#### The task:
Transcribe the records below exactly as written, from the opening line through the line that contains "K 2.00 eV |".
=== Section Start ===
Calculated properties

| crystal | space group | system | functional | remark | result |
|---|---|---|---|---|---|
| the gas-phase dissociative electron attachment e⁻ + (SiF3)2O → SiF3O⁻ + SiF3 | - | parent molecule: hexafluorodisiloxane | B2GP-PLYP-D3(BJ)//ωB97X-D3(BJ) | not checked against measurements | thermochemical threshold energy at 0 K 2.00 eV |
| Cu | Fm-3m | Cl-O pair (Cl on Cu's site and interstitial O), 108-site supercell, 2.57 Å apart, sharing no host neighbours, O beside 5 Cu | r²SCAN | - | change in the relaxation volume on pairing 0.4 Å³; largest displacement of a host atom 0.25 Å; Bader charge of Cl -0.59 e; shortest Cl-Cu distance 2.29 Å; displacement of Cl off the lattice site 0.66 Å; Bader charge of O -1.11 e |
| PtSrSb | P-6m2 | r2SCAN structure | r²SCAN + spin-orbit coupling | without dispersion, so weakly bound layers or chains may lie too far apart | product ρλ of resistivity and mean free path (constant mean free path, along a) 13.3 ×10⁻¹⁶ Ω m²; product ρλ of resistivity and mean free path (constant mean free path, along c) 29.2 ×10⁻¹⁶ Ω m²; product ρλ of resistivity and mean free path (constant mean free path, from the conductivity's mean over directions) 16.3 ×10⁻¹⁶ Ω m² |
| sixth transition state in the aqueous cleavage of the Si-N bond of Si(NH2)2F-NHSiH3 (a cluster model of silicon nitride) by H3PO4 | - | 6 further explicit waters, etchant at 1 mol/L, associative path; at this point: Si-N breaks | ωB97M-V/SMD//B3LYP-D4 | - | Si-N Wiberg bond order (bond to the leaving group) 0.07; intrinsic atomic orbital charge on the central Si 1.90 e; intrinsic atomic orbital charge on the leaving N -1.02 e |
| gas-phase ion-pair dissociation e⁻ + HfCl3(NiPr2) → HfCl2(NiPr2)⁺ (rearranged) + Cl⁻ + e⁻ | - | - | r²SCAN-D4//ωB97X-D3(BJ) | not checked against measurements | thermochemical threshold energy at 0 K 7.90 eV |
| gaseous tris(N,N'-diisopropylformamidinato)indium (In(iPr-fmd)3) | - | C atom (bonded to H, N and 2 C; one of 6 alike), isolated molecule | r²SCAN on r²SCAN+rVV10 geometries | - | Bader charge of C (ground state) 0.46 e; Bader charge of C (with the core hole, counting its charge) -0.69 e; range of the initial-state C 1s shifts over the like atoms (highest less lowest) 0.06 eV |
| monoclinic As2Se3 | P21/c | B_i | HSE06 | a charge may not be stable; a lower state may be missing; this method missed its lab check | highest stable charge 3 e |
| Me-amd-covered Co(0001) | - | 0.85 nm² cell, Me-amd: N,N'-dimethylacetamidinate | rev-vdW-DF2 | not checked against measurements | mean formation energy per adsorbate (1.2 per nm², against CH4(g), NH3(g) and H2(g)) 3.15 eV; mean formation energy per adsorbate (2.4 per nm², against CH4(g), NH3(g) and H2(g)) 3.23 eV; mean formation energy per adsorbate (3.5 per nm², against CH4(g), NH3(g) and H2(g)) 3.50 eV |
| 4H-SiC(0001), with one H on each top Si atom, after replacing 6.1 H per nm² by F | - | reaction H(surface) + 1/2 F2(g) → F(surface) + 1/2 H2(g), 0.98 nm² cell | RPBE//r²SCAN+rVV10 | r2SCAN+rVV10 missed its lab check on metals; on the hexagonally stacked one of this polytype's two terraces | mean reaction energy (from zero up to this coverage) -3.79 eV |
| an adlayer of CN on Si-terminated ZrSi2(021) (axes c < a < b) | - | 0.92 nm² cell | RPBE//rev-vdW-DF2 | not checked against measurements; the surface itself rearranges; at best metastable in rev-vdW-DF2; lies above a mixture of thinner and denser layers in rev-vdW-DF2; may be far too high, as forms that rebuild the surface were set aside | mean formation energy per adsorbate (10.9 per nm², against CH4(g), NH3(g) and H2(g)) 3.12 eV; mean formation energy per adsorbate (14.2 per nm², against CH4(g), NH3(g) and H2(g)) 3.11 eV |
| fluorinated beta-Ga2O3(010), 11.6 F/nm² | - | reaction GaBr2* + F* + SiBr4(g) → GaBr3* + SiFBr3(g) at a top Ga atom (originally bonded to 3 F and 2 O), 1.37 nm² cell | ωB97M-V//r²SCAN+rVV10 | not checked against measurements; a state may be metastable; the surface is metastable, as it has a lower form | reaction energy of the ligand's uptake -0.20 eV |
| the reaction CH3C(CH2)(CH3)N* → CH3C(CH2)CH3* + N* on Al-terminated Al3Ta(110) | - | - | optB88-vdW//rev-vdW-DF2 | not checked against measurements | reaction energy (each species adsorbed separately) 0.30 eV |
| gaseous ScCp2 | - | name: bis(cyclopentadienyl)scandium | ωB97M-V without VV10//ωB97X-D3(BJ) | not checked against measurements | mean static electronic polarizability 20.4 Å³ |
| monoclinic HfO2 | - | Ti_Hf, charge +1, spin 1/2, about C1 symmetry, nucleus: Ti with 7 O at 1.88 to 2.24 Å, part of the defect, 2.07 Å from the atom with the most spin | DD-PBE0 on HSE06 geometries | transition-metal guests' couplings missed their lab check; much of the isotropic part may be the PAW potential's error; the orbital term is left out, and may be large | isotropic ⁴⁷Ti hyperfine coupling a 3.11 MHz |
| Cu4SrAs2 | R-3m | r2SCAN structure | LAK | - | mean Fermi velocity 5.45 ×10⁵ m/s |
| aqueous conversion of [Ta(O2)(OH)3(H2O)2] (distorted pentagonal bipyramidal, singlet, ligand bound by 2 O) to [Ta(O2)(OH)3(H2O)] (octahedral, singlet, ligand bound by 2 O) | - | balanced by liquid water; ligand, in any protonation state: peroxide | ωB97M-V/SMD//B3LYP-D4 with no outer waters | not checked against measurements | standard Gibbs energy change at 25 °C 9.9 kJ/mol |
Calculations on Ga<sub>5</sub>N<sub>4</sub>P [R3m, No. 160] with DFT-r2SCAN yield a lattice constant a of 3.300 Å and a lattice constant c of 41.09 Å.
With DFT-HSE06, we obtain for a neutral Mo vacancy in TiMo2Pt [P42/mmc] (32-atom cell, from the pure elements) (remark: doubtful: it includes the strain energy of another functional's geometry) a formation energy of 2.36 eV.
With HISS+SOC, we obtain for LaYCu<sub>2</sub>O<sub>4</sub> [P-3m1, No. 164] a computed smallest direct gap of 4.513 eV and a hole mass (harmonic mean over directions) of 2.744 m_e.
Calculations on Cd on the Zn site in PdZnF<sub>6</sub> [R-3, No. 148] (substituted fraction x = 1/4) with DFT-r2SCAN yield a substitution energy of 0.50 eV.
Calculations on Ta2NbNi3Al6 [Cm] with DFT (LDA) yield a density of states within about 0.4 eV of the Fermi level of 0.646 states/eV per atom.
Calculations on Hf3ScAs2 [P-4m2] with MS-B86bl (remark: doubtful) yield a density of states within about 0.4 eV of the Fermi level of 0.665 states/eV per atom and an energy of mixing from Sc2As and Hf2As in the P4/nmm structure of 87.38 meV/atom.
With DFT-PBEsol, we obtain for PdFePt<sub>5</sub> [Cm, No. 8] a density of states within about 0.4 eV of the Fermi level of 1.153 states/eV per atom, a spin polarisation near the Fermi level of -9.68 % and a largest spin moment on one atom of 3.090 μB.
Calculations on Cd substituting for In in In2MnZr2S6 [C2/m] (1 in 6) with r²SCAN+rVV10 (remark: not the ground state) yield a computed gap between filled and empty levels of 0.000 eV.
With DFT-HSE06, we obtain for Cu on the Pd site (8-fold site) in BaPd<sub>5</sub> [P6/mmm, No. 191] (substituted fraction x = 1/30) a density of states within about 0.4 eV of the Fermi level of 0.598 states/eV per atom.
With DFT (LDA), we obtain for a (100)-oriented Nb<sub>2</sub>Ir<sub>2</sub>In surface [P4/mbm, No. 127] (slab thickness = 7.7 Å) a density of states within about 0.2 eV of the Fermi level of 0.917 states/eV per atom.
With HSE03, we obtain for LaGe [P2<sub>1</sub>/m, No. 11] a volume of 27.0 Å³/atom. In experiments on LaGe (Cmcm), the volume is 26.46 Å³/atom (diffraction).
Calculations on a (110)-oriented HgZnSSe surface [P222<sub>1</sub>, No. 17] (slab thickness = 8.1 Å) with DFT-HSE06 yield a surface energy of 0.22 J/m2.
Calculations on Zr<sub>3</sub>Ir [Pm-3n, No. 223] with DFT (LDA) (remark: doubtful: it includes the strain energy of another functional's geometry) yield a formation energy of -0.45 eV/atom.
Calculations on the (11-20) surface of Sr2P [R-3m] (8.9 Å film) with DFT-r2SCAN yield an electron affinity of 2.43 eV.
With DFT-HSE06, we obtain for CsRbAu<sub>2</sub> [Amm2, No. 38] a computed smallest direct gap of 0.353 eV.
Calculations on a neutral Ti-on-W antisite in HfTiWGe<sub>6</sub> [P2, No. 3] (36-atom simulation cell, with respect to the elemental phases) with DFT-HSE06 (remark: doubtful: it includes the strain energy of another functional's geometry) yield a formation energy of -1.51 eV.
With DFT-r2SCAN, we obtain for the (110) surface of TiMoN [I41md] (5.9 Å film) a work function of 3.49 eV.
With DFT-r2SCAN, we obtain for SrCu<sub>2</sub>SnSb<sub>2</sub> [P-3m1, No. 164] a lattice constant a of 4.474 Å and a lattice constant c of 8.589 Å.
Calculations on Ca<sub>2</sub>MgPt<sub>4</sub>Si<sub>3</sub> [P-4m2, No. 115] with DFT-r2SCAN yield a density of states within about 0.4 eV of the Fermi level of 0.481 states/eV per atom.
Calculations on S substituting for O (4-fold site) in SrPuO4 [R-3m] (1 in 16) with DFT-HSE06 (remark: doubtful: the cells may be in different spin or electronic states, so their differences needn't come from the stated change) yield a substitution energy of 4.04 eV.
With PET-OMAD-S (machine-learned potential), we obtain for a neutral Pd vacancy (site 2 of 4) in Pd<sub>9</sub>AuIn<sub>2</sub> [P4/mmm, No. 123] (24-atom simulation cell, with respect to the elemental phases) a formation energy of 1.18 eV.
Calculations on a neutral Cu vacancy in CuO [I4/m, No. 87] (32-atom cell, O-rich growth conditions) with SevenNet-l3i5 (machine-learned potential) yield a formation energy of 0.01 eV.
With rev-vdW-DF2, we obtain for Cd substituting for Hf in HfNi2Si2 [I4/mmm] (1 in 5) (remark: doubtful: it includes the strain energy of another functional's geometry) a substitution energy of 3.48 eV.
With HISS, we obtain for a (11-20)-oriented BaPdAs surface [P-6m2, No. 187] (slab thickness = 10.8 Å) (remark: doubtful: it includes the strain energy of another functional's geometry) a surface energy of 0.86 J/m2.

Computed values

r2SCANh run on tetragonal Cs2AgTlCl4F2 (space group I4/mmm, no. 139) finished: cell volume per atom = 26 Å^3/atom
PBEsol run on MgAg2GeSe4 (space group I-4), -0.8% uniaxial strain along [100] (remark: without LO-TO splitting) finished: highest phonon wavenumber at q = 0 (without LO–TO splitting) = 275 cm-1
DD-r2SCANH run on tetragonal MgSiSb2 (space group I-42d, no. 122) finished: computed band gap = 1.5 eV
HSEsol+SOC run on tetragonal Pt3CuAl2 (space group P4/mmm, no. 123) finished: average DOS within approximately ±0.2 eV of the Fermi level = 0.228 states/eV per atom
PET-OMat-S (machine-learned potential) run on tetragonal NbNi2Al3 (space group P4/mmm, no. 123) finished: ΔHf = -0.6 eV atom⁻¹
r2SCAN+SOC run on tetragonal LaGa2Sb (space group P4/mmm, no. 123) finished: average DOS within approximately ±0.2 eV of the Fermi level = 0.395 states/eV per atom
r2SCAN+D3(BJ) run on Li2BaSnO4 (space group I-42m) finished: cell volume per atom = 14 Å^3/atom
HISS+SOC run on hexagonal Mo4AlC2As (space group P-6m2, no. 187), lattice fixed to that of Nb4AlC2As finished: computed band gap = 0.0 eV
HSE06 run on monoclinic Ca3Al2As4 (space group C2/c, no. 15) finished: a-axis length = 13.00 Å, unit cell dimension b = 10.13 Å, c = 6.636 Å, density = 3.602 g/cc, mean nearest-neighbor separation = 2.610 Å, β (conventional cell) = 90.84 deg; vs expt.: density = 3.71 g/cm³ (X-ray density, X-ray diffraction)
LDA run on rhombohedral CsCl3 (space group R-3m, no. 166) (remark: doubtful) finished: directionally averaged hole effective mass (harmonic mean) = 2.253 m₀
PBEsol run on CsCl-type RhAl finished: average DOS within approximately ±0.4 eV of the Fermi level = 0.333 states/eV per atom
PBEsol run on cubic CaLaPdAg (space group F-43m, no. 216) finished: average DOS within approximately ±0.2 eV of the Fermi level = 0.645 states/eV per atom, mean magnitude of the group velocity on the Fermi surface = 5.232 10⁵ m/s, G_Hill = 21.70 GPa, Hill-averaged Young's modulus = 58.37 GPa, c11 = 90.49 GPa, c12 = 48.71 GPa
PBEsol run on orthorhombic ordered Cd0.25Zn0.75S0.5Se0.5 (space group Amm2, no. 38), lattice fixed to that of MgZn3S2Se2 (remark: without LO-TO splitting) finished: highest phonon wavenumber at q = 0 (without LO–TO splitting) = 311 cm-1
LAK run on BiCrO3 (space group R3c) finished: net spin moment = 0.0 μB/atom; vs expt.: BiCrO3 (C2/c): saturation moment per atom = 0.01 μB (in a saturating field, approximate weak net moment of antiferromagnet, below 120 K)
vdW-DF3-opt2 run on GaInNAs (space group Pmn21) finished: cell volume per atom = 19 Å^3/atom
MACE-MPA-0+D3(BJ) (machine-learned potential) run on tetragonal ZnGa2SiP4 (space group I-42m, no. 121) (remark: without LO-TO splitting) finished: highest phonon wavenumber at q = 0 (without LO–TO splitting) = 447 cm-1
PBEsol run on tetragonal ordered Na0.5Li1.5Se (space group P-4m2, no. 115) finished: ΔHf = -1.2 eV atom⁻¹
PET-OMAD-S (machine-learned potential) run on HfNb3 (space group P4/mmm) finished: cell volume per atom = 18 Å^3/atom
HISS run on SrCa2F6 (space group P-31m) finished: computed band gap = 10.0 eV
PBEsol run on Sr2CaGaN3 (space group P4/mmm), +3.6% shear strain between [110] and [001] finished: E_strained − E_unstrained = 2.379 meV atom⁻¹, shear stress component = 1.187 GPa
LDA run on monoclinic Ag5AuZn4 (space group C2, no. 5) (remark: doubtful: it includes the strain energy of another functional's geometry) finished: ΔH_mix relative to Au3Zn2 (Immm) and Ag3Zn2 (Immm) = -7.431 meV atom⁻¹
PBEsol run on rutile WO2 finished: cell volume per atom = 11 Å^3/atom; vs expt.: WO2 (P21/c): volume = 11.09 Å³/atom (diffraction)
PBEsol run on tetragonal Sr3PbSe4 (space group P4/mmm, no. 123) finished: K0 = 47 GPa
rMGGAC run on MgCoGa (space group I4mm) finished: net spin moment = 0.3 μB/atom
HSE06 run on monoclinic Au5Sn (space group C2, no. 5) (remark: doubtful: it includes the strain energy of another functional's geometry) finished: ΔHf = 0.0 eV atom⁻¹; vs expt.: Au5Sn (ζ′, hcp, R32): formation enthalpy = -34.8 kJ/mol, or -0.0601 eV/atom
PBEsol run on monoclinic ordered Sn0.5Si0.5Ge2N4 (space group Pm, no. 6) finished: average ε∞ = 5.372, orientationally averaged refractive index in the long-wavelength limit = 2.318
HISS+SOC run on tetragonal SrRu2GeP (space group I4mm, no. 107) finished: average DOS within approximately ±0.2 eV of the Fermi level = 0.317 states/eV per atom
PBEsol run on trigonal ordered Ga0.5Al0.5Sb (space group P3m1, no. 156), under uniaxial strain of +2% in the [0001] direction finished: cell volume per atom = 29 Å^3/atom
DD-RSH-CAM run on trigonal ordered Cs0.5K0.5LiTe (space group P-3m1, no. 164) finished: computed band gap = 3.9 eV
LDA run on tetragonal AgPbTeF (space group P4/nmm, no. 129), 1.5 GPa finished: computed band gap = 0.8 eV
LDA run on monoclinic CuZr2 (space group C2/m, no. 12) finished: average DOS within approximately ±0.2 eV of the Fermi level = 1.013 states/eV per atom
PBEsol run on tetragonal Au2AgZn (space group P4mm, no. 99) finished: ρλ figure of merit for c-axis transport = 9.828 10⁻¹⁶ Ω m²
=== Section End ===
#### Problem solution:
Calculated properties

| crystal | space group | system | functional | remark | result |
|---|---|---|---|---|---|
| the gas-phase dissociative electron attachment e⁻ + (SiF3)2O → SiF3O⁻ + SiF3 | - | parent molecule: hexafluorodisiloxane | B2GP-PLYP-D3(BJ)//ωB97X-D3(BJ) | not checked against measurements | thermochemical threshold energy at 0 K 2.00 eV |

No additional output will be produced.